Description of the task: Within the entries below, find every line that has the string "substituting", then copy it.

Records for processing:
Relaxed structures: Pt3Si

In Pt3Si, one Pt atom in 24 (site 1 of 3) was replaced by Ni or Au. All runs used one cell of 32 atoms, in which the atoms and the lattice relaxed.

Pt3Si (C2/m), relaxed in HISS:
{"group": "C2/m", "cell": {"a": 7.646, "b": 7.811, "c": 5.354, "beta": 133.16}, "sites": [["Pt", "4g", 0, 0.1838, 0], ["Pt", "4h", 0, 0.2769, 0.5], ["Pt", "4i", 0.2173, 0.5, 0.3606], ["Si", "4i", 0.2159, 0.5, 0.9269]]}

Ni substituting for Pt (site 1 of 3) in Pt3Si (C2/m), 1 in 24, relaxed in r2SCAN:
32
Lattice="0 7.8106 0 -0.3432 0 -7.8258 -7.5329 3.9053 3.9159" pbc="T T T"
Pt -2.188 5.667 -5.854
Pt -2.204 2.097 -5.804
Pt -4.323 3.894 -5.298
Pt -0.478 7.787 -5.329
Si -2.081 3.893 -4.179
Si -5.918 7.884 -4.159
Pt -4.024 6.463 -3.911
Ni -4.024 9.265 -3.911
Si -2.13 7.884 -3.663
Si -5.966 3.893 -3.644
Pt -3.725 3.894 -2.525
Pt -7.57 7.787 -2.494
Pt -2.045 1.78 -2.006
Pt -5.86 5.667 -1.969
Pt -2.017 6.042 -1.991
Pt -5.843 9.908 -2.019
Pt -0.327 3.903 -1.39
Pt -4.178 7.818 -1.429
Si -5.774 3.886 -0.318
Si -1.951 7.806 -0.32
Pt -0.03 1.417 0.001
Pt -3.852 2.468 0.002
Pt -3.852 5.327 0.002
Pt -7.678 6.374 0.011
Pt -0.026 6.374 -0.008
Pt -7.674 9.228 0.002
Si -1.93 3.886 0.321
Si -5.753 7.806 0.323
Pt -7.377 3.903 1.393
Pt -3.526 7.818 1.432
Pt -5.687 6.042 1.994
Pt -5.66 9.59 2.009

Ni substituting for Pt (site 1 of 3) in Pt3Si (C2/m), 1 in 24, relaxed in PBEsol:
32
Lattice="0 7.7314 0 -0.3156 0 -7.7342 -7.5677 3.8657 3.8982" pbc="T T T"
Pt -2.171 5.63 -5.778
Pt -2.186 2.061 -5.729
Pt -4.279 3.853 -5.251
Pt -0.425 7.709 -5.291
Si -2.073 3.853 -4.074
Si -5.91 7.807 -4.04
Pt -4.021 6.353 -3.852
Ni -4.021 9.194 -3.852
Si -2.131 7.807 -3.664
Si -5.968 3.853 -3.629
Pt -3.762 3.853 -2.452
Pt -7.617 7.709 -2.412
Pt -2.04 1.78 -1.976
Pt -2.016 5.958 -1.959
Pt -5.855 9.792 -1.974
Pt -5.87 5.63 -1.925
Pt -0.282 3.861 -1.408
Pt -4.149 7.744 -1.436
Si -1.961 7.725 -0.26
Si -5.792 3.853 -0.239
Pt -0.032 1.423 0.001
Pt -3.863 2.423 0.016
Pt -3.863 5.302 0.016
Pt -7.697 6.287 0.037
Pt -0.029 6.287 -0.006
Pt -7.694 9.155 0.03
Si -1.934 3.853 0.27
Si -5.765 7.725 0.291
Pt -7.444 3.861 1.439
Pt -3.577 7.744 1.467
Pt -5.71 5.958 1.99
Pt -5.686 9.511 2.007

Ni substituting for Pt (site 1 of 3) in Pt3Si (C2/m), 1 in 24, relaxed in HSE06:
32
Lattice="0 7.7887 0 -0.3299 0 -7.7756 -7.5221 3.8943 3.9031" pbc="T T T"
Pt -2.189 2.111 -5.771
Pt -2.172 5.643 -5.812
Pt -4.307 3.885 -5.268
Pt -0.474 7.771 -5.301
Si -2.065 3.881 -4.13
Si -5.885 7.857 -4.104
Pt -4.008 6.415 -3.88
Ni -4.008 9.233 -3.88
Si -2.132 7.857 -3.657
Si -5.952 3.881 -3.63
Pt -3.71 3.885 -2.492
Pt -7.543 7.771 -2.459
Pt -2.035 1.762 -1.995
Pt -2.008 6.037 -1.972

Exercise result:
Ni substituting for Pt (site 1 of 3) in Pt3Si (C2/m), 1 in 24, relaxed in r2SCAN:
Ni substituting for Pt (site 1 of 3) in Pt3Si (C2/m), 1 in 24, relaxed in PBEsol:
Ni substituting for Pt (site 1 of 3) in Pt3Si (C2/m), 1 in 24, relaxed in HSE06:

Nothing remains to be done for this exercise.